Time to be Mean: Stop Trying to Water Down Musical Theatre for the General Public
- Natalie Wills
- Mar 4
- 3 min read
Everyone loves a movie based on a musical that’s based on a classic early 2000s movie, right? right?

20 years after the classic Mean Girls movie came out, Hollywood thought, “What if we do it again, but worse?” To be clear, I really enjoy the Mean Girls musical on Broadway. It is camp, fun, and full of talent from the entirety of the original and subsequent casts. So what’s wrong with the movie adaptation? Why did the original 2004 movie garner an average of 3.8 stars on letterboxd, while the musical remake sits firmly at 2.5 stars?
The largest complaint I believe many had was the marketing for this movie. The trailer showed no indication that this was going to be a movie musical. This is a classic case of the team not understanding who their target audience should be. They want to toe the line between original movie fans and musical theatre fans. The movie marketing ended up teetering more towards movie fans which led to large disappointment from the musical theatre haters showing up to theaters expecting their precious cult classic. If you are making a movie musical, tell people that it is a movie musical.
I would be remiss to not also discuss the casting of this movie. How can you cast Broadway powerhouses such as Reneé Rapp and Auliʻi Cravalho and still manage to have a failure of a musical. These women are perfectly cast and it is a shame that the movie turned out the way it did. At the end of the day, it is super disappointing to have this insanely talented cast and squander it with the choices that make it less of a musical.

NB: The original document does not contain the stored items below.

Relaxed structures from a DFT study of interstitial F in amorphous In-Ga-Zn oxide (In:Ga:Zn = 1:2:1)

They can include metastable forms and reference structures, such as a clean host or a free molecule. Learned potentials proposed many of the starting structures, and made any amorphous part.

A periodic cell (FGa36In18O99Zn18, charge -1), relaxed in r2SCAN:
172
Lattice="13.0268 0 0 0 13.0268 0 0 0 13.0268" pbc="T T T"
O 12.806 3.793 0.041
Ga 1.278 2.649 0.133
Ga 3.393 8.188 0.087
O 8.404 12.866 0.17
Ga 10.393 8.111 0.253
O 8.206 5.397 0.506
O 4.93 9.025 0.572
Ga 8.567 1.532 0.735
O 7.026 2.586 0.672
O 10.217 9.952 0.652
O 12.385 8.46 0.796
Ga 12.006 10.328 0.799
Ga 11.292 3.095 0.888
O 0.347 11.645 0.94
Ga 1.457 5.877 1.128
Zn 8.795 11.229 1.101
O 2.194 4.197 1.207
Ga 0.109 0.459 1.382
O 1.754 1.338 1.381
O 4.259 2.34 1.446
O 2.92 7.025 1.54
O 7.41 9.836 1.624
O 9.718 7.291 1.811
O 11.737 1.617 1.883
O 10.641 4.483 1.94
Ga 9.074 5.484 2.16
Ga 3.611 3.905 2.306
O 5.306 4.568 2.329
Zn 5.721 8.899 2.344
In 3.496 0.528 2.436
O 0.318 6.146 2.496
Ga 8.468 8.518 2.471
O 8.562 1.666 2.588
In 6.521 2.554 2.739
O 6.998 7.404 2.682
Zn 12.743 8.112 2.728
O 3.03 11.548 2.734
O 12.031 10.201 2.804
O 5.602 0.478 2.942
O 9.545 11.826 2.89
In 0.971 11.065 3.016
Ga 6.339 5.786 3.204
Ga 2.735 7.792 3.222
O 1.391 9.006 3.21
O 7.778 4.589 3.334
O 0.294 0.074 3.424
In 11.74 5.307 3.529
O 4.258 8.733 3.508
Ga 9.18 0.387 3.738
Zn 12.021 1.612 3.772
Ga 10.532 10.577 3.812
O 9.415 9.084 3.964
O 3.086 3.933 4.134
O 9.715 5.853 4.203
O 12.403 3.474 4.293
O 3.105 1 4.411
O 12.07 7.233 4.465
In 3.525 10.374 4.519
Ga 6.045 12.613 4.469
O 5.478 6.277 4.71
O 10.661 0.707 4.789
O 6.006 2.746 4.766
O 2.344 6.83 4.773
O 5.572 10.881 4.775
O 7.767 0.18 4.899
Zn 1.285 3.808 4.854
Zn 3.751 5.491 5.114
Zn 10.185 7.59 5.073
O 1.637 11.135 5.126
Zn 4.176 2.375 5.151
Ga 8.653 4.644 5.245
In 1.411 0.239 5.326
Ga 0.599 7.004 5.522
O 11.13 10.934 5.535
O 8.607 2.844 5.635
Ga 7.118 1.71 5.882
O 1.004 2.252 6.033
O 5.609 0.366 6.143
O 0.518 5.223 6.109
Zn 12.018 3.444 6.23
F 10.37 4.638 6.372
Ga 6.112 6.429 6.425
O 3.755 9.222 6.381
Ga 11.192 12.985 6.405
O 0.478 8.462 6.575
In 6.025 9.931 6.599
In 0.237 10.49 6.647
O 7.589 5.375 6.659
O 9.668 8.192 6.833
O 12.963 12.596 6.777
O 4.414 5.755 6.998
O 3.99 2.383 7.121
In 9.921 10.214 7.141
O 7.849 10.859 7.051
O 11.243 1.748 7.202
Zn 3.251 7.393 7.154
O 2.611 0.196 7.341
O 6.315 8.013 7.32
Zn 9.402 2.433 7.355
Ga 4.421 0.526 7.483
Ga 2.11 2.167 7.511
O 7.712 1.237 7.675
O 10.025 12.292 7.694
Ga 8.187 12.48 7.907
Ga 0.81 5.081 8.082
O 1.672 6.721 8.101
Ga 3.387 9.902 8.12
O 2.227 3.868 8.204
O 12.345 3.91 8.161
Zn 4.295 4.186 8.242
O 11.86 9.919 8.217
O 4.944 10.915 8.154
O 1.737 10.611 8.281
Zn -0.001 8.077 8.491
O 11.582 6.723 8.57
Ga 10.008 7.639 8.557
Ga 12.301 2.122 8.708
O 9.26 3.656 8.792
O 6.027 3.474 8.886
In 7.528 4.928 8.948
Zn 10.78 4.965 8.855
O 1.016 1.609 8.984
O 3.733 8.289 9.004
In 1.489 12.535 9.055
O 4.885 0.422 9.245
Zn 5.674 7.932 9.248
O 8.909 6.48 9.445
O 9.732 9.296 9.566
O 7.649 12.167 9.635
Zn 6.074 11.042 9.713
In 6.504 1.678 9.768
O 3.615 5.06 9.978
O 6.197 6.251 10.013
O 0.825 5.115 10.105
In 2.329 6.889 10.15
In 11.471 10.641 10.143
O 12.801 12.266 10.111
O 11.337 1.816 10.204
Zn 2.181 3.718 10.256
O 0.652 8.126 10.353
O 6.595 9.208 10.408
In 9.594 2.862 10.801
Ga 8.412 9.187 10.843
O 8.175 1.346 10.909
O 10.733 4.624 10.87
O 2.499 12.334 10.954
Ga 4.233 12.923 11
O 7.936 4.281 11.139
Ga 4.888 5.66 11.124
Ga 11.906 0.402 11.237
O 10.435 12.242 11.189
Ga 8.577 12.523 11.319
O 5.265 11.501 11.457
O 5.092 1.418 11.607
In 12.485 5.407 11.628
In 9.19 6.033 11.562
O 3.811 7.07 11.714
O 2.597 2.781 11.872
O 12.565 10.16 11.899
O 8.159 10.717 11.892
O 11.097 6.926 12.069
Zn 1.397 11.154 12.096
O 8.715 7.994 12.192
Ga 0.414 8.4 12.181
O 5.273 4.338 12.374
O 1.004 6.554 12.524
In 6.289 10.064 12.547
O 12.963 1.047 12.572
Ga 4.33 2.71 12.622
O 2.015 9.319 12.664
Ga 7.099 4.156 12.787
O 9.897 2.485 12.899

A periodic cell (FGa36In18O99Zn18, charge -1), relaxed in HSE06:
172
Lattice="13.0268 0 0 0 13.0268 0 0 0 13.0268" pbc="T T T"
O 12.805 3.787 0.045
Ga 3.39 8.186 0.077
Ga 1.282 2.66 0.154
O 8.429 12.871 0.153
Ga 10.394 8.099 0.261
O 8.212 5.388 0.503
O 4.927 9.026 0.548
O 10.224 9.942 0.647
Ga 8.566 1.531 0.729
O 7.027 2.588 0.671
O 12.383 8.458 0.792
Ga 12.008 10.319 0.798
Ga 11.289 3.094 0.888
O 0.335 11.645 0.943
Ga 1.452 5.883 1.138
Zn 8.795 11.22 1.09
O 2.189 4.206 1.231
Ga 0.105 0.458 1.372
O 1.749 1.333 1.379
O 4.246 2.338 1.445
O 2.907 7.042 1.539
O 7.405 9.83 1.617
O 9.7 7.286 1.814
O 11.743 1.619 1.878
O 10.642 4.476 1.951
Ga 9.079 5.477 2.154
Ga 3.614 3.901 2.313
O 5.308 4.558 2.331
Zn 5.705 8.888 2.324
In 3.477 0.528 2.445
O 0.298 6.147 2.489
Ga 8.451 8.511 2.47
O 8.54 1.644 2.579
In 6.508 2.525 2.724
O 6.979 7.402 2.67
Zn 12.74 8.113 2.732
O 12.027 10.207 2.8
O 3.013 11.559 2.751
O 5.577 0.468 2.936
O 9.533 11.816 2.89
In 0.961 11.073 3.021
Ga 6.341 5.779 3.198
Ga 2.72 7.815 3.215
O 1.38 9.022 3.199
O 7.789 4.61 3.335
O 0.301 0.078 3.427
In 11.738 5.306 3.531
O 4.239 8.757 3.496
Ga 9.168 0.373 3.731
Zn 12.017 1.615 3.765
Ga 10.524 10.568 3.803
O 9.411 9.074 3.953
O 3.093 3.939 4.138
O 9.73 5.844 4.219
O 12.406 3.483 4.297
O 3.093 1.006 4.41
O 12.077 7.22 4.475
In 3.519 10.38 4.527
Ga 6.024 12.622 4.47
O 6.01 2.724 4.737
O 5.488 6.275 4.703
O 10.65 0.705 4.775
O 2.329 6.838 4.752
O 5.549 10.899 4.803
O 7.749 0.178 4.883
Zn 1.288 3.805 4.859
Zn 3.748 5.52 5.097
Zn 10.186 7.589 5.079
O 1.638 11.134 5.129
Zn 4.178 2.375 5.15
Ga 8.649 4.65 5.246
In 1.414 0.235 5.323
Ga 0.6 7.004 5.532
O 11.118 10.928 5.522
O 8.592 2.856 5.642
Ga 7.122 1.705 5.87
O 1.013 2.245 6.031
O 5.594 0.389 6.135
O 0.539 5.224 6.123
Zn 12.022 3.451 6.235
F 10.368 4.625 6.382
Ga 6.112 6.435 6.417
O 3.747 9.231 6.386
Ga 11.192 12.984 6.385
O 0.476 8.465 6.583
In 6.033 9.943 6.605
O 7.585 5.385 6.658
In 0.252 10.491 6.662
O 12.958 12.587 6.743
O 9.674 8.208 6.846
O 4.414 5.762 6.986
O 7.857 10.86 7.044
O 3.98 2.398 7.12
In 9.932 10.222 7.127
O 11.239 1.748 7.193
Zn 3.263 7.397 7.178
O 6.301 8.022 7.303
O 2.622 0.208 7.361
Zn 9.393 2.435 7.357
Ga 4.427 0.559 7.488
Ga 2.099 2.159 7.516
O 7.712 1.223 7.661
O 10.029 12.291 7.668
Ga 8.198 12.477 7.907
Ga 0.822 5.07 8.092
O 1.674 6.713 8.109
Ga 3.398 9.905 8.121
O 2.222 3.846 8.234
O 12.351 3.908 8.168
Zn 4.294 4.197 8.238
O 11.859 9.938 8.219
O 4.965 10.887 8.172
O 1.755 10.631 8.277
Zn 13.02 8.065 8.495
O 11.567 6.734 8.577
Ga 9.999 7.65 8.569
Ga 12.287 2.119 8.701
O 9.255 3.653 8.801
O 6.036 3.484 8.888
Zn 10.784 4.967 8.865
O 0.99 1.584 8.965
In 7.536 4.93 8.955
O 3.734 8.293 9.009
In 1.501 12.537 9.069
O 4.924 0.421 9.238
Zn 5.685 7.94 9.247
O 8.916 6.471 9.451
O 9.745 9.29 9.592
O 7.692 12.133 9.633
Zn 6.1 11.041 9.724
In 6.503 1.704 9.775
O 3.616 5.071 9.975
O 6.191 6.246 10.001
O 0.822 5.124 10.117
In 2.328 6.893 10.147
In 11.482 10.64 10.145
O 12.829 12.247 10.138
O 11.329 1.802 10.196
Zn 2.185 3.74 10.278
O 0.661 8.12 10.359
O 6.608 9.203 10.426
In 9.597 2.86 10.801
O 8.178 1.343 10.88
O 10.741 4.613 10.873
Ga 8.423 9.19 10.862
O 2.523 12.336 10.947
Ga 4.252 12.926 10.991
O 7.946 4.281 11.144
Ga 4.888 5.663 11.118
Ga 11.914 0.397 11.229
O 10.446 12.236 11.169
Ga 8.592 12.519 11.308
O 5.285 11.517 11.463
O 5.079 1.439 11.588
In 12.486 5.397 11.639
In 9.201 6.023 11.564
O 3.8 7.061 11.711
O 2.595 2.801 11.894
O 12.563 10.148 11.896
O 8.152 10.716 11.905
O 11.092 6.884 12.108
Zn 1.396 11.15 12.087
O 8.737 7.98 12.185
Ga 0.419 8.396 12.184
O 5.279 4.34 12.366
O 0.992 6.55 12.535
In 6.284 10.069 12.541
O 12.954 1.046 12.57
Ga 4.33 2.717 12.626
O 2.017 9.316 12.654
Ga 7.102 4.158 12.786
O 9.891 2.493 12.901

The biggest mistake in choices made, in my opinion, is the staging of the song “Stupid With Love.” This song in the musical is a desperate ‘I want’ song where Cady grows increasingly ecstatic throughout the song. The movie version dulls it down to a point where it feels as though Cady doesn’t even really believe what she is saying. It takes away from the easily excited quirkiness of her character.
Not only are they mischaracterizing their main character, they are also mischaracterizing the entirety of the movie and the Broadway show. The original movie is a classic for a reason. For this version, it feels as though they took the worst of the musical and the worst of the movie and put it together. Taking out iconic lines from the musical such as “and you can quote this” from the song “World Burn.” All the while, adding in more modern elements like TikTok dances. People don’t want a modernized, TikTok in your face, version of a classic. They want the classic. They can get TikTok from TikTok.
The on-stage musical version is camp with well thought out costuming, set design, and jokes. It keeps the fun of the original while adding engagement that can really only be done on the stage. When you take it back to the movie, you get rid of everything that made the stage version different from the 2004 version, it being live and on stage. If you are planning on making a remake, it needs to add something or be better than the original. Mean Girls (2024) creates a meta that rivals High School Musical: The Musical: The Series and fails miserably at even being a camp meta movie. It takes all the bite and grit out of the original and all of the camp and fun out of the musical.
Stop trying to water down musicals for the general public. Trying to be “not like other girls” as a musical isn’t going to make musical haters like it. It is still a musical, now it’s just a bad one.